I cannot, of course. I simply have no solution to the problem. So let us rush in anyway where angels fear to tread. Let us be the fools together. We may not be able to play in their league, but we can play in the same game. Song of Songs is about love, of course, and love is for everyone.
Another problem at the beginning: this is the only book in the Bible (except for the shorter version of Esther) that never once mentions God. How can this book be the saint’s favorite?

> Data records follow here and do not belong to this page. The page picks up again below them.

According to r2SCAN meta-GGA, MgZrZn11 (space group C2/m) has a wavelength (dip in reflectance) of 670 nm and a reflectance (dip in reflectance) of 59 %.

At the r2SCAN meta-GGA level, Ba2LaAg6 (space group P6/mmm) shows a permittivity at 633 nm (ε1) of -5.9 and a permittivity at 633 nm (ε2) of 12.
Calculated properties

| compound | system | functional | remark | result |
|---|---|---|---|---|
| SiH on Si-terminated C54-TiSi₂(111) | - | r²SCAN+rVV10//rev-vdW-DF2 | the same calculation in rev-vdW-DF2 missed its lab check | formation energy (against SiH4(g) and H2(g)) -0.06 eV |
| a vacancy of W in amorphous W50Si20N30 | mean over sites | RPBE on r²SCAN geometries | not checked against measurements; a learned potential made the glass; sites were chosen for an easy hop of the host's atom | formation energy (against bulk W) 1.11 eV |
| (O₂)_i in amorphous In–Ga–Zn–O (In:Ga:Zn = 1:3:2) | at a site beside a void where it rests at charge 0 as a triplet O2 molecule, with O bonded to no metal, and O bonded to no metal, Fermi level at the conduction band minimum, against O2 gas | r²SCAN | a learned potential made the glass; not checked against measurements, and a related check on crystals missed; without dispersion; one site in one model | formation energy (charge 0) 0.42 eV; formation energy (charge -1) 0.40 eV; formation energy (charge -2) 0.16 eV |
| BF adsorbed on Mo(110) | - | RPBE//rev-vdW-DF2 | the same calculation in rev-vdW-DF2 missed its lab check | formation energy (against BH3(g), HF(g) and H2(g)) -2.25 eV |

Computed values

* Y3Cu2Zn4, (001) film, about 8 Å thick (on the ordered crystal's own axes): vdW-DF-cx work function Φ 2.85 eV
* B2 CoGa (Pm-3m), Mg substituting for Ga, 1 in 16: PBEsol average DOS within approximately ±0.4 eV of the Fermi level 0.579 states/eV per atom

That question is much easier to answer: because God is everywhere in this book, symbolically. The bridegroom, Solomon, the Solar King, is a symbol for God, and his chosen bride a symbol for the soul, or the chosen people, Israel, or the Church, the new Israel. Symbolically interpreted, this is the most intimate book in the Bible. It describes the ultimate purpose of life, which we found at the end of Job: the meeting and marriage between ourselves and God. This is the highest and holiest and happiest hope of the human heart, the thing we were all burn hungering for, hunting for, longing for. This is the last chapter of life’s story, the point and purpose of it all.

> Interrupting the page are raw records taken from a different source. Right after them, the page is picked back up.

Simulation summary

Formula & Space group & Case & experiment & Method & Remark & Result \\
\hline
α-PbO2-type germanium dioxide & - & +4.5% shear strain between [010] and [100] & unstrained GeO2 (rutile, P42/mnm): band gap = 4.68 eV (10 K, optical absorption) & hybrid DFT (HSE06) & - & theoretical direct band gap 3.997 eV \\
SnZnCdO$_{4}$ & Imma, orthorhombic & - & - & optB88-vdW & doubtful: it includes the strain energy of another functional's geometry & heat of formation -1.7 eV/atom \\
rock-salt HfN & Fm-3m & +1.8% shear strain between [001] and [110] & - & hybrid DFT (HSE06) & - & lowest zone-center optical phonon frequency (negative if imaginary) 504.7 cm⁻¹ \\
ZrIn$_{3}$Y$_{3}$Te$_{8}$ & R-3m, rhombohedral & - & - & DFT (PBEsol) & without LO-TO splitting & highest optical phonon frequency at Γ 193 cm⁻¹ \\
Ga$_{2}$AlCd$_{3}$Ir$_{6}$ & Cmmm, orthorhombic & - & - & DFT (PBEsol) & - & heat of formation -0.2 eV/atom \\
RhKSe$_{2}$ & R3m, rhombohedral & +1.5% biaxial strain in the (0001) plane & - & PET-OMAD-S (machine-learned potential) & without LO-TO splitting & highest optical phonon frequency at Γ 228 cm⁻¹ \\
Au$_{2}$SbAsS$_{4}$ & P1, triclinic & -3% biaxial strain in the (010) plane & - & DFT (PBEsol) & - & average volume per atom 23 Å3/atom \\
AlSiP & P3m1, trigonal & -3% biaxial strain in the (0001) plane & - & DFT (PBEsol) & - & E(ε) − E(0) 23.52 meV per atom; average in-plane stress (σ$_{xx}$ + σ$_{yy}$)/2 (tensile > 0) -6.323 GPa \\
PdNiSn4 & P4/mmm & at 2 GPa & - & vdW-DF3-opt1 & - & average volume per atom 21 Å3/atom \\
Ti2As3S & P4mm & - & - & DFT (PBEsol) & - & bulk resistivity at room temperature 45 uOhm cm \\
Ra$_{2}$NaO$_{6}$Br & Fm-3m, cubic & on the lattice of NaRa2O6I & - & DD-r2SCANH & - & theoretical direct band gap 3.709 eV \\
Mo$_{5}$La & P4/mmm, tetragonal & - & - & DFT (r2SCAN) & - & average volume per atom 18 Å3/atom \\
La$_{2}$SbAs & R-3m, rhombohedral & - & - & DFT (PBEsol) & - & heat of formation -1.4 eV/atom \\
perovskite yttrium scandate & - & - & - & BLYP & - & heat of formation -3.8 eV/atom \\
calcium stannate & R-3, rhombohedral & +2% biaxial strain in the (0001) plane & unstrained CaSnO3 (perovskite, Pnma): static permittivity = 14 (ceramic, 293 K, at 1 MHz) & DFT (PBEsol) & - & static ε$_{r}$ 12 \\
CoFeMn$_{2}$Ba$_{2}$P$_{4}$ & C222, orthorhombic & at 9 GPa & - & DFT (r2SCAN) & - & average volume per atom 17 Å3/atom \\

Q: What does PBE give for niobia (Nb$_2$O$_5$) [No. 59] (ε$_{biax}$ = -1.2% in the (001) plane)?
A: The mean in-plane stress σ$_∥$ (positive = tensile) is -4.692 GPa.

Task: estimate the PBEsol result for iron digermanide (FeGe$_2$) [No. 69] (ε$_{biax}$ = -2% in the (110) plane).
Answer: mean in-plane stress σ$_∥$ (positive = tensile) -7.473 GPa

Task: estimate the PBE result for Ni$_2$Ag$_3$Cu$_2$Ga [No. 47] (ε$_{biax}$ = -1% in the (001) plane) (remark: doubtful).
Answer: mean in-plane stress σ$_∥$ (positive = tensile) -0.858 GPa

Q: What does r2SCAN+rVV10 give for Ge$_2$Ga$_2$Te$_5$ [No. 164] (ε$_{biax}$ = -2.4% in the (0001) plane)?
A: The mean in-plane stress σ$_∥$ (positive = tensile) is -2.668 GPa.

Task: estimate the PBE result for ordered Ge$_{0.5}$Si$_{2.5}$N$_4$ [No. 6] (ε$_{biax}$ = -3% in the (001) plane).
Answer: mean in-plane stress σ$_∥$ (positive = tensile) -13.98 GPa

Q: What does PBE give for Au$_2$Cu$_2$In$_3$Sn [No. 25] (ε$_{biax}$ = -2% in the (010) plane)?
A: The mean in-plane stress σ$_∥$ (positive = tensile) is -0.537 GPa.

Task: estimate the LDA result for SnGeSe4 [P2/m] (-1.5% biaxial strain in the (100) plane).
Answer: mean in-plane stress σ$_∥$ (positive = tensile) -1.669 GPa

Q: What does PBEsol give for Si$_3$As$_4$ [No. 159] (ε$_{biax}$ = -3.6% in the (0001) plane)?
A: The mean in-plane stress σ$_∥$ (positive = tensile) is -3.670 GPa.

Q: What does PBEsol give for Cs6AuCuO2 [P-6m2] (-1% biaxial strain in the (0001) plane) (remark: doubtful)?
A: The mean in-plane stress σ$_∥$ (positive = tensile) is -0.252 GPa.

Q: What does PBEsol give for ordered Mo$_{0.5}$W$_{0.5}$O$_3$ [No. 99] (ε$_{biax}$ = +1.2% in the (110) plane)?
A: The mean in-plane stress σ$_∥$ (positive = tensile) is 4.329 GPa.

Q: What does PBEsol give for Cu3PS4 [Pm] (+1.6% biaxial strain in the (001) plane) (remark: doubtful)?
A: The mean in-plane stress σ$_∥$ (positive = tensile) is 2.684 GPa.

Task: estimate the r2SCAN result for YAl$_3$O$_6$ [No. 12] (ε$_{biax}$ = -2.4% in the (001) plane).
Answer: mean in-plane stress σ$_∥$ (positive = tensile) -9.149 GPa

It is also the hidden key to the rest of the Bible. The Bible is about real life, of course — it is the most realistic book ever written. And the point of the real story of life is love. The whole Bible is a love story because, God, the author, is love. Behind the appearances of a war story, a detective story, a tragedy, a comedy, or a farce, life is a love story. Thus Song of Songs is the definitive answer to the question of Ecclesiastes and to the quest of Job.
It is a double love story, vertical and horizontal, divine and human. The two great commandments are to love God and to love neighbor. Thus this love poem is to be interpreted two levels, divine and human. The bridegroom symbolizes God, but he is also any man, literally; and the bride symbolizes the soul, but she is also every woman, literally. To interpret a book or a passage symbolically is not to abandon the literal interpretation. There is a ridiculous, indefensible prejudice among most Biblical scholars, both professional and amateur, that we must choose between symbolic and the literal interpretations of any given book or passage. Fundamentals automatically bristle at the very word symbolic, and modernists automatically bristle at the word literal. I think it is high time we rediscovered the riches of the eminently sage and sane ‘fourfold method of exegesis of Saint Thomas and the medievals and recapture the hermeneutical heights from which we have fallen…

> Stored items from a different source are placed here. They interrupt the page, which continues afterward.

Computed values

1. LaAgO3 in R-3c: r2SCAN+rVV10 (remark: the magnetic order is undecided) magnetic moment per atom 0.0 μB/atom
2. Ga2S3 in R-3m: r2SCAN+rVV10 magnetic moment per atom 0.0 μB/atom
3. pyrite-type RuO2: DFT-r2SCAN magnetic moment per atom 0.0 μB/atom
4. Cu2MgSnTe4 in I-42m, tetragonal: HSE06+D3 magnetic moment per atom 0.0 μB/atom
5. HfMnIr2 in P4/mmm, tetragonal: DFT-r2SCAN magnetic moment per atom 0.0 μB/atom
6. LiAl7Ti8N16 in P-1: DFT-r2SCAN magnetic moment per atom 0.0 μB/atom
7. NbCoRu in Imma, orthorhombic: DFT-r2SCAN magnetic moment per atom 0.6 μB/atom
8. ScMo7(P2O7)8 in P-1: r2SCAN+U (remark: the magnetic order is undecided) magnetic moment per atom 0.2 μB/atom
9. Sr2Bi2O5 in P21/m: DFT-HSE06 magnetic moment per atom 0.0 μB/atom
10. Sr6ZnHf(BO3)6 in R-3: DFT-r2SCAN magnetic moment per atom 0.0 μB/atom
11. Mg2HgSe3 in Cc: HSEsol magnetic moment per atom 0.0 μB/atom
12. Co2PdNb4Se12 in C2/m, monoclinic: r2SCAN+rVV10 magnetic moment per atom 0.0 μB/atom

Calculated properties

Compound & Case & Method & Remark & Reaction energy relative to isolated adsorbed species, without coadsorbate interactions [eV] \\
\hline
the reaction Ru(CO)2* → Ru(CO)* + CO* on Ru(0001) precovered with 11.8 O per nm² & 1.02 nm² cell & r2SCAN+rVV10//rev-vdW-DF2 & this method puts whole depositions too far uphill & -0.02 \\
surface reaction SiHCl3_ads → SiCl3_ads + H_ads on single-crystal Mo(110) & - & r2SCAN+rVV10//rev-vdW-DF2 & not checked against measurements & -2.22 \\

Computed values

When scandium monogermanide (001) on top of CaSnF$_6$(01$\bar{1}$2) is calculated with r2SCAN+rVV10, the minimum atom–atom distance between film and substrate is 1.98 angstrom and the interfacial dipole is -0.53 eV. We ran DFT-r2SCAN on boron arsenide (110) contacted by Be$_5$Au and found that its interfacial energy σ is 1.18 J m⁻². We ran r2SCAN+rVV10 with HSE06 band edges on silver oxide (100) on top of barium chloride (100) and found that its valence band lineup (film measured from the substrate) is 2.08 eV and its conduction band lineup (film measured from the substrate) is -3.14 eV. When indium tantalate ($\bar{1}$11) covered by palladium(111) is calculated with r2SCAN+rVV10 (remark: this method failed a lab check: a work of adhesion's change between two substrates), the interfacial work of separation is 1.25 J m⁻², the min(W$_{sep}$, 2γ_metal) is 1.25 J m⁻² and the Young's contact angle is 110 degrees.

crystal	symmetry	theory	perceptual lightness L*	a*	CIELAB b*	C*
Y6Bi3Sb2Se	C2/m, no. 12	r2SCAN+rVV10	68	1	0.00	1
Ta13Mo3	Amm2	r2SCAN	76	1	0.00	1
CaMgAu2Ga2	P-3m1, no. 164	r2SCAN	81	8	12	14
Sc4NiPt5	C2/m, no. 12	r2SCAN	77	0.00	1	1
Cu9Zn2Ga	P4/mmm	r2SCAN	86	9	13	16
SrRhN	P42/mmc, no. 131	r2SCAN	69	15	-4	16
Sc4SnC2Bi	P-6m2, no. 187	r2SCAN	78	0.00	9	9
Sr2Cu2Ag	Immm	r2SCAN	82	0.00	7	7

First-principles data

| crystal | system | theory | remark | initial-state chemical shift of the In 1s binding energy from its mean in the defect-free film [eV] | initial-state In 1s core-level binding energy shift relative to the same atom in the defect-free structure [eV] |
|---|---|---|---|---|---|
| amorphous multicomponent oxide with In, Ga and Zn cations in a mole ratio of 2:1:1 | In atom (bonded to 5 O; 3.36 Å from the defect) at interstitial H (charge +1; as a hydroxyl; nearest metals Ga at 2.3 Å, In at 2.4 Å, Ga at 2.5 Å, Ga at 2.8 Å and In at 3.0 Å) | DFT (r2SCAN) | not checked against measurements; a learned potential made the glass; without the cell's charged background, about 0.2 eV higher per unit of positive charge; with the core hole its sign may differ | 0.10 | 0.08 |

1T-palladium ditelluride by RPBE -> volume per atom 26.0 A^3/atom; vs experiment: volume 23.90 Å³/atom (113 K, diffraction)
51R-SiC (space group R3m), -1% biaxial strain in the (0001) plane by DFT (PBEsol) -> volume per atom 10.1 A^3/atom; vs experiment: unstrained SiC (51-layer polytype, R3m): volume 10.34 Å³/atom (diffraction)
In2Si2O7 (space group C2/m) by DFT (PBEsol) -> volume per atom 12.1 A^3/atom; vs experiment: volume 11.89 Å³/atom (300 K, diffraction)
rhombohedral CuPb4Se4S4 (space group R3m, #160) by DFT (PBE) -> volume per atom 27.6 A^3/atom
orthorhombic BaPbPI (space group Pmm2, #25), external pressure of 1 GPa by DFT (PBE) -> volume per atom 46.1 A^3/atom
hexagonal WNbS4 (space group P-6m2, #187), biaxially strained by -1% in the (0001) plane by PBE+D3(BJ) -> volume per atom 17.7 A^3/atom
tetragonal copper cadmium germanium selenide, biaxially strained by +1.5% in the (110) plane by r2SCAN meta-GGA -> volume per atom 23.5 A^3/atom
cubic Pt3Ga7 (space group Im-3m, #229) by DFT (PBE) -> volume per atom 17.6 A^3/atom
hexagonal Ni6Si2Ge (space group P-6, #174) by PET-OMat-S (machine-learned potential) -> volume per atom 11.4 A^3/atom
NaLiClBr (space group R3m), at 1.5 GPa by LAK -> volume per atom 20.4 A^3/atom
monoclinic ordered Sn0.3Ge0.4Si0.3 (space group Cm, #8), biaxially strained by +2% in the (11-20) plane by r2SCAN meta-GGA -> volume per atom 26.1 A^3/atom
fcc cobalt metal by DFT (PBE) -> volume per atom 10.9 A^3/atom; vs experiment: volume 11.13 Å³/atom (diffraction)
rhombohedral ordered Ga0.5Al0.5Sb (space group R3m, #160) by SevenNet-0 (machine-learned potential) -> volume per atom 30.2 A^3/atom
tetragonal NiAuMg2 (space group P4/mmm, #123), biaxially strained by -1% in the (110) plane by DFT (PBE) -> volume per atom 16.2 A^3/atom
hexagonal MgCo6Ge6 (space group P6/mmm, #191), biaxially strained by +3% in the (0001) plane by PET-OMAD-S (machine-learned potential) -> volume per atom 13.3 A^3/atom; vs experiment: unstrained MgCo6Ge6 (P6/mmm): volume 13.27 Å³/atom (diffraction)
Fe3CoNi2 (space group P4/mmm), -1% biaxial strain in the (001) plane by SevenNet-0 (machine-learned potential) -> volume per atom 11.2 A^3/atom
trigonal ordered Hf0.5Ti0.5S2 (space group P-3m1, #164), -1.2% [0001] uniaxial strain by PET-MAD-S 1.6+D3(BJ) (machine-learned potential) -> volume per atom 20.5 A^3/atom
orthorhombic ZnGaAlO4 (space group Imma, #74), biaxially strained by +0.5% in the (001) plane by DFT (PBEsol) -> volume per atom 10.0 A^3/atom
tetragonal ordered Zr0.5Ti0.5O2 (space group P4/mmm, #123) by r2SCAN meta-GGA -> volume per atom 10.1 A^3/atom
orthorhombic ordered Sc0.8In0.2N (space group Immm, #71), biaxially strained by -0.75% in the (100) plane by DFT (PBEsol) -> volume per atom 11.3 A^3/atom
tetragonal ordered BaZr0.5Ti0.5O3 (space group P4/mmm, #123), -1% [110] uniaxial strain by PET-OMAD-S (machine-learned potential) -> volume per atom 13.5 A^3/atom
AuSbTe2 (space group R3m), -4.5% biaxial strain in the (11-20) plane by PET-OMAD-S (machine-learned potential) -> volume per atom 25.4 A^3/atom
CaF2-type AuIn2 by MS2 -> volume per atom 22.9 A^3/atom; vs experiment: volume 22.91 Å³/atom (diffraction)
PtCoNiSi6 (space group I4mm) by DFT (PBE) -> volume per atom 14.1 A^3/atom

Calculated properties

PBE predicts that the (110) surface of ordered HgSe0.5Te0.5 (space group Pmc2_1, #26) (7.7 Å thick film) has an ionization potential (IP) of 5.0 eV.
First-principles data

Compound & Case & Method & Remark & E$_f$ from the H-passivated site, q = +1 [eV] & E$_f$ from the H-passivated site, q = 0 [eV] & E$_f$ from the H-passivated site, q = -1 [eV] \\
\hline
a Si dangling bond (backed by three O) near the interface of nitrided SiO2 on Si(001) & 5.9 Å into the amorphous SiO2 from interface 1, Fermi level at the VBM of Si, against H2 molecules & HISS & one site in one model; not checked against measurements & 1.55 & 1.93 & 4.17 \\
a Si dangling bond (backed by three C) near the interface of nitrided SiO2 on the polar faces of 4H-SiC & 0.7 Å into the 4H-SiC from interface 1, the Si face, (0001), of 4H-SiC against nitrided SiO2, Fermi level at the VBM of 4H-SiC, against H2 molecules & HISS & one site in one model; not checked against measurements & -0.15 & 1.66 & 4.97 \\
First-principles data

Q: What does DFT-r2SCAN give for a film, in (10-10) orientation, of Ba5Ca (film thickness ca. 13 Å, Miller–Bravais indices {11-20} in the hexagonal parent, Mg substitution at the outermost Ba positions)?
A: The DOS within ~0.2 eV of E_F is 0.987 states/eV per atom.

Task: estimate the DFT-HSE06 result for Ca4Pt2Pd (10-11) (space group R-3m, #166) (film thickness 8.3 Å).
Answer: E_vac − E_F 2.48 eV

Q: What does DFT-PBEsol give for CrRh3 (space group Pm-3m)?
A: The cell length a is 3.739 Å, the density is 11.46 g/cm^3, the mean nearest-neighbour distance is 2.644 Å and the smallest interatomic separation is 2.644 Å.

Q: What does DFT-r2SCAN give for Pb(Li) in Li2TlAsS4 (space group I-42m, #121) (1 of 8 replaced)?
A: The cell length a is 6.700 Å, the lattice parameter c is 8.278 Å, the avg. dopant–NN distance (4 neighbors) is 2.882 Å and the relative variation of the volume per atom is 2.393 %.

Song of Songs completes our Divine Comedy, but we must thank Ecclesiastes and Job, too, for it was Job who brought us here, and it was Ecclesiastes who moved us to seek this ‘here’, this Heaven, through honesty about the awfulness of the alternative…”
(Jimmy note – and the last two sentences of the book, pg # 140):
“Eternal joy, marriage to God, is ‘without price because Love has already paid the price, on Calvary.
Love, you see, can do anything. Love alone can fill Ecclesiastes’ emptiness — and yours. Love alone can satisfy Job’s quest — and yours.”
ISBN reference # 978-0-89870-262-0
And here is my footnote to Chapter 4, Verses 1 – 7 that I found helpful:
“If this word-picture of the bride’s beauty is taken as a visual image, the effect is grotesque — hair like goats, har, teeth like shorn sheep, lips like string or rope, brow (or cheek) like sliced fruit, neck like a tower strung with shields, breasts like immature gazelles.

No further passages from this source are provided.